Whether you're a student new to chemical equations or an experienced chemist, understanding and using standard conditions is crucial for accurate gas calculations.

Pressure and Volume

Pressure and volume are two fundamental properties of gases that are closely interrelated. According to Boyle's Law, when temperature is held constant, the volume of a gas is inversely proportional to its pressure (\[ P \times V = constant \]). This means if you increase the pressure, the volume decreases, and vice versa.
In this exercise, the chemist measures gas at a high pressure (33.3 atm) and needs to convert this condition to standard pressure (1 atm). This requires rearranging the gas law equation to solve for the new volume.
These calculations are essential for accurately understanding the gas's behavior at different pressures, which is critical for numerous scientific and industrial applications.

Temperature Conversion

Temperature plays a vital role in gas behavior and must be correctly converted for analyses involving the Ideal Gas Law. Temperature is typically measured in Celsius or Fahrenheit, but for these calculations, Kelvin is the standard unit.
To convert from Celsius to Kelvin, simply add 273 to the Celsius temperature. In our exercise, the initial temperature was 273°C, giving a Kelvin equivalent of 546 K after conversion.
Why is Kelvin used here? Kelvin is an absolute temperature scale that starts from absolute zero, making it ideal for scientific calculations to avoid negative values that aren't meaningful in the context of gas laws.
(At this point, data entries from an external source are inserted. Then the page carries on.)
Simulation summary

We ran r²SCAN+U on BaCo4InO7 [P1] and found that its magnetic moment is 0.00 μB/atom.
When Rb5ThO5 [C2/m] is calculated with r²SCAN, the magnetic moment is 0.09 μB/atom.
When tetragonal ScTi3Cu2 [P4mm] is calculated with r²SCAN, the magnetic moment is 0.00 μB/atom.
We ran r²SCAN on La4NiAg [P21/m] and found that its magnetic moment is 0.00 μB/atom.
First-principles data

Compound; System; Functional; Local spin population from Voronoi analysis [electrons]
silicon; (Ge_Si–N_i) defect complex, charge 0, spin 1/2, about Cs symmetry, nucleus: Ge with 4 Si at 2.41 to 2.49 Å, part of the defect, 3.98 Å from the atom with the most spin; r2SCAN on HSE06 geometries; 0.001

Crystal; Symmetry; Functional; Width of the hyperbolic region [eV]; Absorptive part ε2 of the interband dielectric function averaged from 800 to 2500 nm
Mg3Rh2PdSn3; P-62m; DFT-r2SCAN; 0.00; 38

DFT results

SmPd2Al3 (P6/mmm); optB88-vdW; V/N 18.0 Å³/atom; vs experimental value: volume = 17.76 Å³/atom (diffraction)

DFT results

compound & space group & system & experiment & method & remark & result \\
\hline
ordered W$_{0.5}$Mo$_{0.5}$Se$_{0.75}$Te$_{1.25}$ & Cm & - & - & B3PW91 & - & theoretical min. direct gap 1.884 eV \\
Ti$_3$Pt$_3$GeSi$_2$ & Imm2 & - & - & GGA-PBEsol & - & hole effective mass (harmonic mean over directions) 0.720 m_0; median photon energy of the optical transitions 2.970 eV \\
Hf$_2$ZrNi$_4$Si$_4$ & Immm & +1% uniaxial strain along [001] & - & r²SCAN & - & cell length a 3.822 Å; length of lattice vector b 6.345 Å; lattice constant c 12.71 Å; density 8.568 g/cm3; mean nearest-neighbor separation 2.456 Å; shortest Ni nearest-neighbour distance 2.343 Å \\
CuAl$_3$ & P6$_3$/mmc & on the lattice of RhAl3 & - & r²SCAN & - & density of states within about 0.2 eV of the Fermi energy 0.390 states/eV per atom \\
LiAgCrO$_4$ & I$\bar{4}$ & +1.2% uniaxial strain along [001] & - & GGA-PBEsol & - & volume 14.3 Å³ per atom \\
C$_4$H$_{10}$N$_4$Se$_2$ & P$\bar{1}$ & at 4 GPa & - & r2SCAN+D3(BJ) & doubtful & hole effective mass (harmonic mean over directions) 1.473 m_0 \\
InAsF$_6$ & R$\bar{3}$ & - & - & RPA@r2SCAN & - & ΔE$_f$ -2.23 eV/atom \\
Al$_3$P$_2$As & Immm & - & - & GFN1-xTB (tight binding) & - & volume 16.9 Å³ per atom \\
GaAs5Se6Te3 & P3m1 & -3% biaxial strain in the (0001) plane & - & MACE-MPA-0+D3(BJ) (machine-learned potential) & - & elastic strain energy 11.78 meV/atom; average in-plane stress (σ$_{xx}$ + σ$_{yy}$)/2 (tensile > 0) -2.785 GPa \\
W$_2$Ru$_7$Pt & P3m1 & - & - & GGA-PBEsol & without LO-TO splitting & highest-frequency Γ mode without LO–TO splitting 263 cm^-1 \\
C$_{10}$H$_8$Cl$_2$CuI$_2$N$_2$ & P$\bar{1}$ & +1% uniaxial strain along [100] & unstrained C10H8Cl2CuI2N2 (P-1): volume = 13.66 Å³/atom (120 K, diffraction) & r2SCAN+D3(BJ) & - & volume 13.5 Å³ per atom \\
ordered Ga$_{0.875}$Al$_{0.125}$Te$_{0.125}$Se$_{0.875}$ & P3m1 & +1% uniaxial strain along [1-100] & - & rev-vdW-DF2 & - & theoretical energy band gap 0.43 eV \\
Mn3Fe3Co2Ni4 & P2/m & on the lattice of Mn3Fe3Pt2Ni4 & - & r²SCAN & - & density of states within about 0.4 eV of the Fermi energy 0.678 states/eV per atom; spin polarization near the Fermi level -56.54 %; largest on-site spin moment 3.690 μB \\
MnPd & P4/mmm & at 12 GPa & MnPd (P4/mmm) at ambient pressure: volume = 14.84 Å³/atom (diffraction) & rVV10 & not the ground state & volume 14.2 Å³ per atom \\
Pb$_2$Zn$_3$STe$_4$ & R3m & - & - & DFT-LDA & doubtful: the gap is so narrow that the bands may be inverted & effective mass of electrons 0.27 m_0 \\
SnCd$_3$STe$_3$ & P3m1 & +1.6% biaxial strain in the (11-20) plane, other dimensions held & - & HSE & - & theoretical min. direct gap 1.788 eV; elastic strain energy 3.398 meV/atom; average in-plane stress (σ$_{xx}$ + σ$_{yy}$)/2 (tensile > 0) 1.135 GPa \\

• Kelvin eliminates the complications of Celsius that arise at near-freezing temperatures.
• It ensures consistency across different equations and calculations.

Moles of Gas

The mole is a fundamental concept in chemistry that measures substance quantity. When dealing with gases, knowing the number of moles (\( n \)) is crucial for applying the Ideal Gas Law. As per Avogadro's principle, equal volumes of gases at the same temperature and pressure contain the same number of moles.
In our exercise, we start by calculating the moles using the initial conditions given. Using the rearranged Ideal Gas Law equation, \( n = \frac{PV}{RT} \), the moles of gas are found to be approximately 2.237.
This value is then used alongside standard conditions to find the resulting volume of the gas. Having accurate mole calculations ensures precise results, which is important for not only theoretical but also practical applications in experiments and industrial gas processes.

• Always remember to use consistent units (atm for pressure, L for volume, K for temperature).
• The Ideal Gas Law relates moles to physical properties, linking microscopic and macroscopic observations.